Definitions

from The American Heritage® Dictionary of the English Language, 5th Edition.

  • noun An ancient Indic language that is the language of Hinduism and the Vedas and is the classical literary language of India.

from The Century Dictionary.

  • noun The ancient and sacred language of India, being that in which most of the vast literature of that country is written, from the oldest parts of the Vedas (supposed to date from about 2000-1500 b. c.) downward.
  • Of or pertaining to Sanskrit: as, early Sanskrit idioms.

from the GNU version of the Collaborative International Dictionary of English.

  • noun The ancient language of the Hindoos, long since obsolete in vernacular use, but preserved to the present day as the literary and sacred dialect of India.
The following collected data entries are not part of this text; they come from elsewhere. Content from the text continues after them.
Computed values

Li2ZrTeO6 [R3] was studied in DFT (r2SCAN), where its lattice parameter a equals 5.163 Å and its c equals 13.89 Å. Measurements on it find a = 5.172, c = 13.847 Å (X-ray diffraction).
A Ti-for-Co substitution (TiCo) in ZnCo2S4 [I4_1/amd] (1 out of 8) was studied in DFT (PBEsol), where its lattice parameter a equals 6.753 Å, its c equals 9.523 Å, its average bond length at the dopant site (6 nearest neighbors) equals 2.407 Å and its volumetric strain based on volume per atom equals 1.709 %.
A Co-for-Ti substitution (CoTi) in O3-NaTiO2 (1 out of 7) was studied in DFT (PBE), where its lattice parameter a equals 3.021 Å, its c equals 16.47 Å, its average bond length at the dopant site (6 nearest neighbors) equals 2.204 Å and its volumetric strain based on volume per atom equals 0.582 %.
Mg2SnGeO6 [R3] was studied in DFT (PBEsol), where its lattice parameter a equals 5.132 Å and its c equals 13.85 Å.
Within DFT (PBEsol), a Pb-for-Sb substitution (PbSb) in Cu2BiSbS4 [Pmn2_1] (1 out of 4) is found to have a lattice parameter a of 3.850 Å, a unit cell dimension b of 6.112 Å, a c of 14.15 Å, an average bond length at the dopant site (3 nearest neighbors) of 2.748 Å and a volumetric strain based on volume per atom of 1.187 %.
Within DFT (PBEsol), CoNiB [Fmmm] is found to have a lattice parameter a of 4.151 Å, a unit cell dimension b of 6.936 Å, a c of 6.988 Å, a mass density of 8.480 g cm⁻³, an average nearest-neighbor distance ⟨dNN⟩ of 2.097 Å and a Ni–neighbour distance averaged over the 15 closest atoms of 2.431 Å.
Within DFT-LDA, a S-for-N substitution (SN) in H4NF [P6_3mc] (1 out of 6) is found to have a lattice parameter a of 4.490 Å, a c of 7.348 Å, an average bond length at the dopant site (4 nearest neighbors) of 1.642 Å and a volumetric strain based on volume per atom of 11.44 %.
Within DFT (r2SCAN), B2 ScAl is found to have a lattice parameter a of 3.372 Å. Experiment gives it a = 3.45 Å (CsCl type, 298 K).
Within rVV10, Sb substituting for Fe in mackinawite (FeS) [P4/nmm] (1 in 16) (remark: doubtful) is found to have a lattice parameter a of 3.665 Å, a c of 5.173 Å, an average bond length at the dopant site (4 nearest neighbors) of 2.598 Å and a volumetric strain based on volume per atom of 5.873 %.
Within DFT (PBEsol), CoNiGeSi [Pmc2_1] is found to have a lattice parameter a of 3.217 Å, a unit cell dimension b of 5.819 Å, a c of 5.233 Å, a mass density of 7.401 g cm⁻³, an average nearest-neighbor distance ⟨dNN⟩ of 2.283 Å and a smallest interatomic separation of 2.270 Å.
Within DFT (r2SCAN), TiMoN2 [P-6m2] is found to have a lattice parameter a of 3.512 Å and a c of 4.267 Å.
Within PBE+D3(BJ), MgNSe3 [R-3] is found to have a lattice parameter a of 5.974 Å and a c of 19.15 Å.
Within DFT (PBE), a Cd-for-Al substitution (CdAl) in InAlAsSb [Pmm2] (12.5% Cd substitution) is found to have a lattice parameter a of 4.364 Å, a unit cell dimension b of 4.407 Å, a c of 6.233 Å, an average bond length at the dopant site (4 nearest neighbors) of 2.745 Å and a volumetric strain based on volume per atom of 1.053 %.
Within PBE+D3(BJ), a Fe-for-Mo substitution (FeMo) in 2H-molybdenum disulfide (1 out of 8) is found to have a lattice parameter a of 3.148 Å, a c of 12.01 Å, an average bond length at the dopant site (6 nearest neighbors) of 2.328 Å and a volumetric strain based on volume per atom of -0.527 %.
A N-for-O substitution (NO) (site 4 of 4) in MgZn3O4 [P3m1] (1 out of 16) was studied in DFT (r2SCAN), where its lattice parameter a equals 3.235 Å, its c equals 10.44 Å, its average bond length at the dopant site (4 nearest neighbors) equals 1.968 Å and its volumetric strain based on volume per atom equals 0.192 %.
Within DFT (PBEsol), Mo2Co2Ni [I4/mmm] is found to have a lattice parameter a of 2.600 Å and a c of 18.24 Å.
A (11-20) thin film of aluminum arsenide (roughly 9 angstroms thick) was studied in DFT (PBEsol), where its lattice parameter a equals 5.955 Å, its unit cell dimension b equals 6.483 Å, its average nearest-neighbor distance ⟨dNN⟩ equals 2.539 Å and its separation of the outermost nuclei along the surface normal equals 8.133 Å.
A (111) thin film of ruthenium (roughly 11 angstroms thick) was studied in DFT (PBEsol), where its lattice parameter a equals 2.665 Å, its average nearest-neighbor distance ⟨dNN⟩ equals 2.600 Å and its separation of the outermost nuclei along the surface normal equals 8.544 Å.
W2Nb2C3 [I4/mmm] was studied in DFT (PBEsol), where its lattice parameter a equals 4.341 Å and its c equals 8.750 Å.
Within DFT (PBE), zinc-blende indium arsenide is found to have a lattice parameter a of 6.189 Å. Experiment gives InAs (F-43m) a = 6.06 Å (unstrained).
HfTiSi2 [P2_1/m] (+3% biaxial strain in the (100) plane, indexed on the ordered cell) was studied in DFT (PBE), where its lattice parameter a equals 5.056 Å, its unit cell dimension b equals 3.830 Å and its c equals 6.963 Å.
A (010) film of Ga2AlNP2 (about 7 Å thick (on the ordered crystal's own axes)) was studied in DFT (PBE), where its lattice parameter a equals 5.128 Å, its unit cell dimension b equals 12.13 Å, its average nearest-neighbor distance ⟨dNN⟩ equals 2.048 Å and its separation of the outermost nuclei along the surface normal equals 6.218 Å.
Within DFT (PBE), Hg2CdTe3 [C2] (under -1.2% of biaxial strain in the (001) plane (on the ordered crystal's own axes)) is found to have a lattice parameter a of 7.840 Å, a unit cell dimension b of 4.808 Å and a c of 10.59 Å.
S substituting for P (next to 4 Ga) in Ga3AlP4 [Amm2] (1 in 16) was studied in DFT (PBE), where its lattice parameter a equals 3.931 Å, its unit cell dimension b equals 7.800 Å, its c equals 10.94 Å, its average bond length at the dopant site (4 nearest neighbors) equals 2.476 Å and its volumetric strain based on volume per atom equals 0.379 %.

It is nearly allied to the Persian, and to the principal languages of Europe, classical and modern, and by its more perfect preservation of the roots and forms of the primitive language from which they are all descended, is a most important assistance in determining their history and relations. Cf. Prakrit, and Veda.
  • adjective Of or pertaining to Sanskrit; written in Sanskrit.

from Wiktionary, Creative Commons Attribution/Share-Alike License.

  • proper noun A classical language of India ("Indian Latin"), a liturgical language of Hinduism, Buddhism, Sikhism, Jainism, and one of the 23 official languages of India. Member of Indo-Iranian and thus Indo-European language family.

from WordNet 3.0 Copyright 2006 by Princeton University. All rights reserved.

  • noun (Hinduism) an ancient language of India (the language of the Vedas and of Hinduism); an official language of India although it is now used only for religious purposes

Etymologies

from The American Heritage® Dictionary of the English Language, 4th Edition

[Sanskrit saṃskṛtam, from neuter of saṃskṛta-, perfected, refined : sam, together; see sem- in Indo-European roots + karoti, he makes; see kwer- in Indo-European roots.]

from Wiktionary, Creative Commons Attribution/Share-Alike License

From Sanskrit संस्कृत (saṃ-skṛtá, "perfected, prepared, constructed, refined").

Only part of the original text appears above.